- The Washington Times - Sunday, September 27, 2009

By Hilary Mantel
Henry Holt and Co., $27, 560 pages

Tudor England has always made for great yarns. The mix of lustiness and unpredictability about the reign of Henry VIII has inspired countless artists to make the period their muse. Over the centuries, plays, novels and paintings have tried to evoke the ineffable spirit of the age. What is it that drives this fascination with the Tudors? Is it an instinct to capture the thirst for power that characterized the period, or is it something deeper — a search for the very roots of modern English life?

Hillary Mantel, who has tackled subjects as diverse as the French Revolution in “A Place of Greater Safety” (1995) to her own dysfunctional past in “Giving Up the Ghost” (2003), is an ideal choice for a project of such breathtaking scale. Henry VIII’s was a quicksilver monarchy, underscored by the fact of his six wives in rather quick succession. Henry is routinely portrayed as the lascivious royal who, in his quest to get a male heir, went to war with the pope — a definitive break that led to the separation of the English Church from Rome.

Setting out to capture the nub of this era, Ms. Mantel has done something outstanding — she has achieved a genuine voice for the time. And that voice tells us the life of Thomas Cromwell, the blacksmith’s boy who grew up to become Henry’s chief minister. Born into humble and violent beginnings (in the book’s first scene, a young Thomas is beaten to a pulp by his drunk father), Cromwell came to rule England by proxy, such was his power.

Ms. Mantel shifts her narration back and forth in time, so that we never learn the correct chronology of events, and this may create problems for a reader who is not in the know. Henry divorced his first wife, Catherine of Aragon, because she was unable to give him a male heir. He then married one Anne Boleyn, who was also incapable of fulfilling that particular wish. Henry would go on to marry four more times.

Irrespective of the need to know this background to appreciate “Wolf Hall,” the story of Cromwell’s rise shimmers in Ms. Mantel’s spry, intelligent prose. By the book’s second scene, for instance, Cromwell has morphed from the gangly abused youngster to the slick lawyer for Cardinal Wolsey, Henry’s confidant who later fell out with him over his failure to get Henry’s marriage to Catherine annulled. The relationship between Cromwell and Wolsey is that of hunter and prey. Initially a leonine figure wielding absolute power, Wolsey loses everything, including his life, to Cromwell, who uses the opportunity to endear himself to Henry.

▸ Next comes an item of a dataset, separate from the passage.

DFT results

When Cu_Ag (site 1 of 3) in ordered BaAg2Ga1.5Al0.5 [C222] (1 in every 12 substituted) is calculated with HSE06 hybrid DFT (remark: doubtful: the cells may differ in a second way, such as a distortion that only some of them made, so their differences needn't come from the stated change), the substitution energy is 0.04 eV.
We ran HSE06 hybrid DFT on the (110) LaPdIn4 surface [Cmcm] (8.8 Å thick) (remark: doubtful: it includes the strain energy of another functional's geometry) and found that its surface energy is 0.96 J/m2.
When the (110) TiPt surface [P4/mmm] (13.8 Å thick) is calculated with PET-MAD-S 1.6 (machine-learned potential), the surface energy is 2.18 J/m2.
We ran DFT (PBEsol) on Cs3Ag3As2 [R-3m] and found that its shear modulus (Hill average) is 8.21 GPa, its Young's modulus (Hill average) is 21.90 GPa, its elastic constant C11 is 33.79 GPa, its elastic constant C12 is 11.85 GPa, its elastic constant C13 is 16.95 GPa and its elastic constant C33 is 41.17 GPa.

It is in capturing such twists and turns of fate — so common to the Tudors — that Ms. Mantel shines. She leaches out the bones of the story as it is traditionally known, and presents to us a phantasmagoric extravaganza of the characters’ plans and ploys, toils and tactics. There is rich dialogue here, removed from its datedness and assigned a very contemporary charge.

Beyond this, however, there is also a certain aim to Ms. Mantel’s art. Regardless of the reasons behind the drift, Ms. Mantel is, and makes her reader be, appreciative of the English break from papal authority. England under Henry VIII is grateful for finally having its own church and being allowed to read the Bible in English. And by keeping Cromwell at the center of the drama, Ms. Mantel celebrates the intelligence and generosity of spirit too often denied Cromwell (most notably in Robert Bolt’s “A Man For All Seasons”).

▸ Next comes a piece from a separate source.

an O vacancy near the interface of amorphous Al2O3 on bixbyite In2O3(001), 1.9 Å into the amorphous Al2O3 from interface 1, at a site bonded to 3 Al by HSE (remark: one site in one model; one charge is only metastable; includes a wider rearrangement of the stack; not converged with the cell's size; a lower structure may be missing; this method missed its lab check; includes rebonding) -> mass-weighted displacement ΔQ between the charge states (+2/0) 17.5 amu^½ Å
atomic F on Si-precovered Ir(111) (16.5 Si/nm²), surface cell area 1.03 nm² by rev-vdW-DF2 (remark: this method missed its lab check on clean surfaces; the layer has a lower arrangement that the search missed; the layer is metastable) -> adsorption energy (negative if bound) -5.59 eV, change in adsorption energy from the clean surface (positive if weaker) -1.95 eV
borophosphosilicate glass with a 3:2:14 molar ratio of boron to phosphorus to silicon (model composition Si28B6P4O75), reaction Si-O + HF → Si-F + H-O of one molecule with one Si-O bond, in the transition-state structure for one 1.63 Å bond of the attacked SiO4 unit, selected for a low-energy TS, the leaving O bridging 2 Si at an angle of 126° by r2SCAN+rVV10 (remark: the glass is a bond-switching model; the highest of 2 saddles) -> imaginary wavenumber with the rest of the glass held still 511 cm-1, distance from the attacked Si to the leaving O 1.77 Å, distance from the attacked Si to the molecule's F 2.01 Å, distance from the molecule's F to the transferred H 1.23 Å, distance from the leaving O to the transferred H 1.14 Å
the reaction NbBr3* → NbBr2* + Br* on Si-terminated NbSi2(10-12) by RPBE//rev-vdW-DF2 (remark: this method puts whole depositions too far uphill; the surface itself rearranges) -> reaction energy (each species adsorbed separately) 0.16 eV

Such is the vastness of Ms. Mantel’s project that there is the fear at some points that she will not be able to pull it off. The novel, after flitting from one mise en scne to the next, abruptly closes on Cromwell planning a trip to Wolf Hall to arrange an alliance between Henry and Jane Seymour, his third wife who will finally yield the dynasty a male heir — Edward VI. Is Ms. Mantel pointing us to a possible sequel?

Be that as it may, the crackling energy of her narration, the eternal spark of her subject, and her assiduous determination to rescue the reputation of Thomas Cromwell — all these make “Wolf Hall” quite perfect an enterprise by itself.

Vikram Johri is a freelance writer in New Delhi, India.